The rings weighing 17 ounces (480 grams) were found on farmland by the use of metal detector, but the searchers will not yet provide more accurate information about the site other than telling that the discovery was made in Skaun, located by the Trondheimsfjord.
– This is a huge discovery. These bundled gold rings were probably used as payment, says Bernt Rundberget at the Norwegian University of Science and Technology, Department of Archaeology and Cultural History, to Adresseavisen newspaper.
Archaeologists believe that the rings were made between the year 200 and 400 AD and that they probably originally were Roman.
Two Arab silver dirhams found in a Viking grave in Skaun minted during the reign of the Samanid amir Nasr II ibn Ahmad (913-943 AD). The complete dirham was produced in al Shash (Tashkent) in today’s Uzbekistan. Both coins are dating back to ca. the year 930 AD. (Photo: Norwegian University of Science and Technology).

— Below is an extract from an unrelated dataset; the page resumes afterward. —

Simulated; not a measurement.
{"formula": "Bi2Ga4O9", "space_group": "Pbam", "property": "the elastic constants, and the bulk, shear and Young's moduli, in a hybrid", "method": {"name": "small strains in a hybrid, starting from the crystal as relaxed in HSEsol", "program": "dft", "run_in": "HSEsol", "as_run": ["The DFT code strained the relaxed crystal in HSEsol. Its stresses are corrected for a coarse k-mesh by runs of r²SCAN."], "in_general": "The crystal is strained slightly along each independent direction, in the hybrid that relaxed it and its own magnetic order. Each cell's atoms are relaxed on a coarse k-mesh, and r²SCAN's change of stress on a fine one corrects for that, except in a magnetic or correlated insulator, or where a strain nearly closes r²SCAN's gap. The moduli are Hill's means at 0 K. The DFT code relaxes the crystal and each strained cell's atoms, and gives the stresses. Our own scripts combine them and fit the constants."}, "notes": ["The DFT code strained the relaxed crystal in HSEsol. Its stresses are corrected for a coarse k-mesh by runs of r²SCAN."], "values": {"bulk_modulus_in_GPa": 107, "shear_modulus_in_GPa": 60, "Young's_modulus_in_GPa": 151}, "structure": {"cell": {"a": 7.89, "b": 8.241, "c": 5.863}, "sites": [["Bi", "4g", 0.1749, 0.3295, 0], ["Ga", "4e", 0, 0, 0.258], ["Ga", "4h", 0.149, 0.6638, 0.5], ["O", "2d", 0, 0.5, 0.5], ["O", "4g", 0.1477, 0.0687, 0], ["O", "4h", 0.1318, 0.0931, 0.5], ["O", "8i", 0.1307, 0.7933, 0.2427]], "relaxed_in": "HSEsol", "starting_structure": "a measured one from the Crystallography Open Database"}, "notes_on_the_results": {"notes": ["Elastic constants in GPa (atoms relaxed under strains of about 1%, x along a and y in the plane of a and b): C₁₁ = 148, C₁₂ = 78.7, C₁₃ = 62.5, C₂₂ = 171, C₂₃ = 72.9, C₃₃ = 230, C₄₄ = 71.2, C₅₅ = 46.7, C₆₆ = 80.8.", "A polycrystal, by Hill's mean: bulk modulus 107 GPa, shear modulus 59.7 GPa, Young's modulus 151 GPa, Poisson's ratio 0.27.", "Held at the hybrid's lattice and not its own, and with its atoms relaxed, r²SCAN gives a bulk modulus of 116 GPa and a shear modulus of 59.0 GPa."]}, "run_times": {"this_calculation": ["r²SCAN relaxation in a fixed cell for the elastic constants, 7 runs (30 atoms, 48 k-points): from 18 s to 29 s (both of those: 5 steps) on 16 vCPUs (AMD EPYC), summing to 2.9 min.", "HSEsol relaxation in a fixed cell for the elastic constants, 6 runs (30 atoms, 12 k-points): from 3.2 min (4 steps) to 10 min (6 steps) on 16 vCPUs, summing to 32 min.", "r²SCAN single point for the elastic constants, 6 runs (30 atoms, 12 k-points): 8 to 9 s each on 4 vCPUs (AMD EPYC), summing to 49 s.", "r²SCAN single point for the elastic constants, 6 runs (30 atoms, 48 k-points): 6 to 11 s each on 16 vCPUs, summing to 48 s.", "Together these used 9.6 vCPU-hours."]}}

One theory is that the rings did find their way across the North Sea to Central Norway via “Provincia Britannia”, the Roman name of the area of the island of Great Britain governed by the Roman Empire from year 43 – 410 AD.
Did Vikings rob the rings when raiding an English church in the 9th century – or maybe the gold was ransom paid by an English king to get rid of the troublesome Norsemen?
The answer we probably never will get.
Now the rings have been handed over to the Norwegian University of Science and Technology that will keep the treasure for posterity.